* **REQUIRED ACTION**: According to the blog post on hotlink policy, what does the word "hotlink" now mean in the vernacular?

Posted in Blogs, Programming | No Comments »

[Hot]link policy

Sunday, January 15th, 2006

I’m out of the loop. Until very recently (upon reading former Creative Commons intern Will Frank’s writeup of a brief hotlink war) I thought ‘hotlink‘ was an anachronistic way to say ‘link’ used back when the mere fact that links led to a new document, perhaps on another server, was exciting. It turns out ‘hotlink’ is now vernacular for inline linking — displaying or playing an image, audio file, video, or other media from another website.

Lucas Gonze, who has lots of experience dealing with hotlink complaints due to running Webjay, has a new post on problems with complaint forms as a solution to hotlinks. One thing missing from the post is a distinction between two completely different sets of complainers who will have different sets of solutions beyond complaining.

One sort of complainer wants a link to a third party site to go away. I suspect the complainer usually really wants the content on the third party site to go away (typically claiming the third party site has no right to distribute the content in question). Removing a link to that content from a link site works as a partial solution by making the third party hosted content more obscure. A solution in this case is to tell the complainer that the link will go away when it no longer works — in effect, the linking site ignore complaints and it is the responsibility of the complainer to directly pursue the third party site via takedown notices and other threats. This allows the linking site to completely automate the removal of links — those removed as a result of threatened or actual legal action look exactly the same as any other link gone bad and can be tested for and culled using the same methods. Presumably such a hands-off policy only pisses off complainers to the extent that they become more than a minor nuisance, at least on a Webjay-like site, though it must be an option for some.

Creative Commons has guidelines very similar to this policy concerning how to consider license information in files distributed off the web — don’t believe it unless a web page (which can be taken down) has matching license information concerning the file in question.

* **RECORD EXTRACTS**:
Simulation summary

formula  space group  system  method  remark  result  measured
GaAlBAs<sub>3</sub>  Cm, no. 8  -  r2SCAN  -  bulk elastic modulus 88 GPa  -
Al<sub>5</sub>P<sub>2</sub>AsSb<sub>2</sub>  I-4m2, no. 119  -  HSE06  -  calculated E<sub>gap</sub> 1.41 eV  -
Pd<sub>2</sub>CuAuZn  Cmcm, no. 63  at the lattice parameters of Pd<sub>2</sub>AgAuZn  HSE12s  -  calculated E<sub>gap</sub> 0.00 eV  -
fcc cobalt  -  uniaxial strain ∥ [001]: -3%  LDA  -  magnetic moment per atom 1.48 μB/atom  unstrained Co (fcc, Fm-3m): saturation moment per atom 1.7 μB (bulk phase value)
MnNbO<sub>3</sub>  R-3c, no. 167  collinear AFM, moments changing sign from one (0001) plane to the next  HSE06  -  largest atomic spin magnetic moment 4.541 μB  -
CoNi<sub>2</sub>Cd  P4/mmm, no. 123  -  PET-OMat-S (machine-learned potential)  -  cell volume per atom 13.0 Å3/atom  -
gamma′-AlCo<sub>3</sub>  -  -  PBEsol  doubtful  D(E) averaged from about 0.2 eV below to about 0.2 eV above E<sub>F</sub> 1.540 states/eV per atom; near-E<sub>F</sub> spin polarization -85.11 %; largest atomic spin magnetic moment 1.349 μB  -
BaNiPb<sub>3</sub>  I4mm, no. 107  -  PBEsol  -  cell volume per atom 27.3 Å3/atom  -
NaScSn<sub>2</sub>O<sub>6</sub>  R3, no. 146  -  HSE06  -  calculated minimum direct energy gap 4.170 eV; directionally averaged hole effective mass (harmonic mean) 3.188 m_e  -
PdNi<sub>2</sub>InSb  P3m1, no. 156  (0001) plane strained biaxially by +3%  MACE-MPA-0 (machine-learned potential)  -  energy relative to the unstrained structure 21.24 meV per atom; average in-plane normal stress (+ tensile, − compressive) 6.368 GPa  -
potassium hexafluoroantimonate (KSbF<sub>6</sub>)  Fm-3m, no. 225  under uniaxial strain of +1.5% in the [001] direction, other dimensions fixed  HSE06@PBE  -  calculated minimum direct energy gap 7.811 eV  -
RuNi<sub>2</sub>Cu<sub>3</sub>  Pm, no. 6  (010) plane strained biaxially by -1%  PBEsol  -  cell volume per atom 11.3 Å3/atom  -
Ta<sub>2</sub>Se<sub>3</sub>  P2<sub>1</sub>/m, no. 11  uniaxial strain ∥ [100]: +1.5%  r2SCAN  -  maximum distance from Se to its first-shell neighbors 3.163 Å  -
MgZrO3  P4mm  -  r2SCAN  -  conduction-band effective mass 0.46 m_e  -
Fe<sub>4</sub>Pd<sub>4</sub>Pt<sub>5</sub>  I4/m, no. 87  -  SCAN+rVV10  -  magnetic moment per atom 1.27 μB/atom  -
YFe<sub>3</sub>B<sub>4</sub>O<sub>12</sub>  R32, no. 155  at 16 GPa  PBEsol  -  magnetic moment per atom 0.75 μB/atom  -
ordered Si<sub>0.125</sub>Ge<sub>0.875</sub>  P-4m2, no. 115  at 3 GPa  Tersoff (force field)  -  cell volume per atom 21.5 Å3/atom  -
V<sub>3</sub>WCo<sub>4</sub>Ge<sub>4</sub>  Pm, no. 6  -  HSE06  -  D(E) averaged from about 0.4 eV below to about 0.4 eV above E<sub>F</sub> 0.341 states/eV per atom  -
Ti<sub>2</sub>AsPSe<sub>8</sub>  C2/m, no. 12  -  r2SCAN+D3(BJ)  -  cell volume per atom 22.3 Å3/atom  -
LaCuSe3  R-3c  -  HSE06  doubtful: it includes the strain energy of another functional's geometry  ΔH<sub>f</sub> -1.09 eV per atom  -
ZnSiCl<sub>6</sub>  R-3, no. 148  -  GW (G0W0@r2SCAN)  -  calculated minimum direct energy gap 4.668 eV  -
AsS<sub>3</sub>F  Pc, no. 7  -  PET-MAD-S 1.6+D3(BJ) (machine-learned potential)  -  minimum optical phonon frequency ω<sub>min</sub> at the Γ point (imaginary modes negative) 52.07 1/cm  -
Cd2Zn4S3Se3  P3m1  -  EV93  -  directionally averaged hole effective mass (harmonic mean) 0.503 m_e  -
Ag<sub>2</sub>Te<sub>2</sub>Se  C2/m, no. 12  (001) plane strained biaxially by -1.5%  PBEsol  -  D(E) averaged from about 0.2 eV below to about 0.2 eV above E<sub>F</sub> 0.508 states/eV per atom; average in-plane normal stress (+ tensile, − compressive) -0.617 GPa  -
Hf<sub>2</sub>SnS<sub>5</sub>Se  P3m1, no. 156  -  r2SCAN+rVV10  -  calculated E<sub>gap</sub> 0.84 eV  -
KBaP  F-43m, no. 216  -  SOGGA  -  cell volume per atom 35.3 Å3/atom  -
CsMnVCl6  P312  -  MACE-MPA-0 (machine-learned potential)  -  minimum optical phonon frequency ω<sub>min</sub> at the Γ point (imaginary modes negative) 42.60 1/cm  -
Ir<sub>8</sub>Ni<sub>3</sub>  C2/m, no. 12  at 7.5 GPa  LDA  -  D(E) averaged from about 0.4 eV below to about 0.4 eV above E<sub>F</sub> 1.164 states/eV per atom  -
ZrTiGe<sub>2</sub>Se<sub>2</sub>  P4mm, no. 99  -  r2SCAN  -  bulk elastic modulus 110 GPa  -
LaNiO<sub>2</sub>  P4/mmm, no. 123  at 5 GPa  HSEsol  -  magnetic moment per atom 0.24 μB/atom  -
V<sub>3</sub>Mo<sub>2</sub>Cr<sub>4</sub>  P-3m1, no. 164  [1-100], [11-20] shear strain component = +1.5%  r2SCAN  -  calculated E<sub>gap</sub> 0.00 eV  -
Pb2MgZnS4  Pm  on the lattice of Pb2MgZnSe4  PBEsol  doubtful: a control may not isolate what it is meant to, or may not be quite as described  conduction-band effective mass 0.53 m_e  -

* **TASK SOLUTION**: Inline linking, that is, displaying or playing an image, audio file, video, or other media from another website.